• Study text
★ ★ ★ ★

Search This Blog

Tuesday, May 2, 2017

Time Perspective

Time Perspective Telling time in forensic computing can be complicated. User interfaces hide the complexity, usually displaying time stamps in a human readable format, e.g. 2017-05-02 18:36:23. But the time stamp is usually not recorded in this format. Instead, it is recorded in seconds (e.g., 1493750183), and generally not even as an integer when looking at the data at the binary level, (e.g., 0xa7d10859).
In this post, I will not tackle decoding hexadecimal time stamps to human readable form. Instead, I will focus on another issue: “it is recorded in seconds” from what starting point?

Epochs

Think of an epoch as a line in the sand, if you will, a starting point. Unix-like systems use ‘unixepoch’ time as their start point, which is 1970-01-01. Windows systems use “Windows Time”, or 1601-01-01 and Macs have for some time used Mac Absolute Time, or 2001-01-01. So, as you can see, time is a matter of perspective, but not limited to the operating system. Application programmers can choose any epoch they wish (Webkit Time, GPS Time, etc.) and it is not uncommon to find many different epochs in use on a single device. Experienced examiners readily recognize some time formats based on their length and starting values, but none can do the conversion to a human readable format without programming assistance.

Converting time stamps

I recently was tasked with creating a super timeline of data from many different devices, mostly computers and mobile phones. Most of the data was stored in SQLite databases, but the automated tools in my arsenal did auto-process all of the databases of interest. I used a graphical SQLite Browser to study the databases and experiment with queries until I could export the evidentiary content, and I then used python to extract the data into a format from which I could synthesize the timeline. The chief problem was that I had several different time formats, meaning they used different epochs, and SQLite only understands unixepoch. While it is still possible to convert non-unixepoch time stamps in SQLite (i.e. adding or subtracting the difference between the foreign epoch and unixepoch), it is clunky and requires a little research and initial calculation to be successful.

The Pythonic Way

I wanted a simple function that would take an epoch and a time stamp as arguments, and then return a human readable format for inclusion in the timeline. In that way, it could flex depending on the format of the data source.

★ ★ ★ ★

According to the blog post on time stamps and epochs, what date does Mac Absolute Time use as its starting point?

• Data provided
★ ★ ★ ★

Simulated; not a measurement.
{"formula": "FePd4Ag2", "space_group": "R-3m", "property": "relaxed structure and formation energy", "method": {"name": "r²SCAN", "program": "dft", "known_error": "On magnetic metals in our tests, it missed measured formation enthalpies by 0.08 eV per atom and volumes by 2% on average. Its competing phases and elements may have used any of our builds. Put on one zero, their energies agreed within 0.13 meV per atom in nine of ten, but about one magnetic run in fifty ended in another state."}, "notes": ["A learned potential took the relaxation's first steps, and DFT finished it. No distortion of lower symmetry was looked for, except any that an order of spins or orbitals brings, so the crystal may be unstable against one.", "The hull is built from a list of measured and predicted phases of these elements, in the same method. Most of those were relaxed by a learned potential and then loosely by DFT, which in a few left the potential's cell as it was.", "In our tests the cohesive energies of 22 transition metals missed by 0.4 eV per atom on average, and a compound carries its elements' errors in proportion.", "The states at the Fermi level are averaged over about 0.1 eV.", "A label such as Pd1 counts that element's sites, in the structure's order.", "The formation energy is relative to ferromagnetic bcc Fe, fcc Pd (ferromagnetic in r²SCAN, unlike the real metal; the moments lower that metal by about 10 meV per Pd atom) and fcc Ag.", "Our list of phases has no other structure of this formula, so none was compared.", "r²SCAN puts the magnetic metals Cr, Fe and Co too low in energy beside many of their compounds, so one that has been made can seem unstable, most of all where that element is among its competing phases. In our tests, the formation energies of CoSb, Co₂P, Zr₂Co, HfCo₂, FeGe, FeSi and Cr₃Si lay about 0.1 to 0.2 eV per atom above measured ones, but those of Pt's alloys with Cr or Fe (CrPt₃, FePt, FePt₃ and Fe₃Pt) lay about as far below.", "r²SCAN can give a metal moments that are too large, or that the real one lacks, and can choose the wrong order."], "caution": "Some of these results are doubtful; see the notes after them.", "values": {"formation_energy_eV_per_atom": -0.063, "energy_above_hull_meV_per_atom": 63, "cohesive_energy_eV_per_atom": 3.89, "band_gap_eV": 0.0, "states_at_fermi_level_per_eV_per_atom": 0.61, "unenhanced_sommerfeld_coefficient_mJ_per_K2_per_mol_of_atoms": 1.43, "density_g_per_cm3": 10.87, "volume_Å3_per_atom": 15.21, "magnetic_order": "antiferromagnetic", "kind_of_order_is_decided_in_this_method": false, "net_moment_μB_per_formula_unit": 0.0, "dimensions_of_bonding": 3, "is_polar": false, "nearest_neighbours_Å": {"Fe–Pd": 2.61, "Ag–Ag": 2.79, "Pd–Pd": 2.79}, "neighbours": {"Fe": "6 Pd at 2.61 Å and 6 Fe at 2.79 Å [cuboctahedron]", "Pd1": "9 Pd at 2.79 Å and 3 Ag at 2.82 Å [cuboctahedron]", "Pd2": "3 Fe at 2.61 Å, 6 Pd at 2.79 Å and 3 Ag at 2.88 Å [cuboctahedron]", "Ag": "6 Ag at 2.79 Å and 6 Pd (3 at 2.82 and 3 at 2.88 Å) [cuboctahedron]"}, "lowest_mixture_of_other_formulas": [{"formula": "Fe2Pd7", "space_group": "Fmmm", "share_of_atoms": 0.571, "formation_energy_eV_per_atom": -0.157, "structure_is_by_analogy": true}, {"formula": "PdAg3", "space_group": "P4/mmm", "share_of_atoms": 0.381, "formation_energy_eV_per_atom": -0.075, "structure_is_by_analogy": true}, {"formula": "FePd2", "space_group": "I4/mmm", "share_of_atoms": 0.048, "formation_energy_eV_per_atom": -0.161, "structure_is_from": "Alexandria"}], "energy_above_that_mixture_meV_per_atom": 63}, "structure": {"cell": {"a": 2.791, "c": 47.351}, "sites": [["Fe", "3a", 0, 0, 0], ["Pd", "6c", 0, 0, 0.1426], ["Pd", "6c", 0, 0, 0.29], ["Ag", "6c", 0, 0, 0.427]], "relaxed_in": "r²SCAN", "before_relaxation": {"source": "a calculated one from the Alexandria database", "space_group": "R-3m", "cell": {"a": 2.82, "c": 47.693}, "sites": [["Fe", "3a", 0, 0, 0], ["Pd", "6c", 0, 0, 0.1426], ["Pd", "6c", 0, 0, 0.2902], ["Ag", "6c", 0, 0, 0.4268]]}}, "notes_on_the_results": {"notes": ["The magnetic order is undecided, since the lowest states are too close to rank with confidence."]}, "run_times": {"relaxation_and_ground_state": ["The learned potential PET-OMat, first guess at the structure, which DFT may not use (7 atoms): 10 s on 4 vCPUs (AMD EPYC).", "r²SCAN single point, 6 runs: from 8 s (7 atoms, 392 k-points, light settings) to 23 s (7 atoms, 784 k-points, spin-polarised, light settings) on 4 vCPUs (AMD EPYC), summing to 95 s.", "r²SCAN single point, 6 runs (spin-polarised): from 11 s (7 atoms, 1,600 k-points, light settings) to 2.0 min (28 atoms, 400 k-points, light settings) on 16 vCPUs (AMD EPYC), summing to 5.1 min.", "r²SCAN relaxation, 3 runs (spin-polarised): from 11 s (7 atoms, 338 k-points, 5 steps) to 38 s (14 atoms, 529 k-points, 4 steps) on 16 vCPUs (AMD EPYC), summing to 71 s.", "r²SCAN single point, 3 runs (14 atoms, spin-polarised): from 24 s (196 k-points, light settings) to 58 s (480 k-points) on 16 vCPUs, summing to 1.8 min.", "r²SCAN relaxation (14 atoms, 196 k-points, spin-polarised, 7 steps): 2.7 min on 16 vCPUs (AMD EPYC).", "r²SCAN single point with band energies (14 atoms, 529 k-points, bands at 118 k-points, spin-polarised): 44 s on 16 vCPUs (AMD EPYC).", "Together these used 3.2 vCPU-hours."]}}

★ ★ ★ ★

• Problem solution
2001-01-01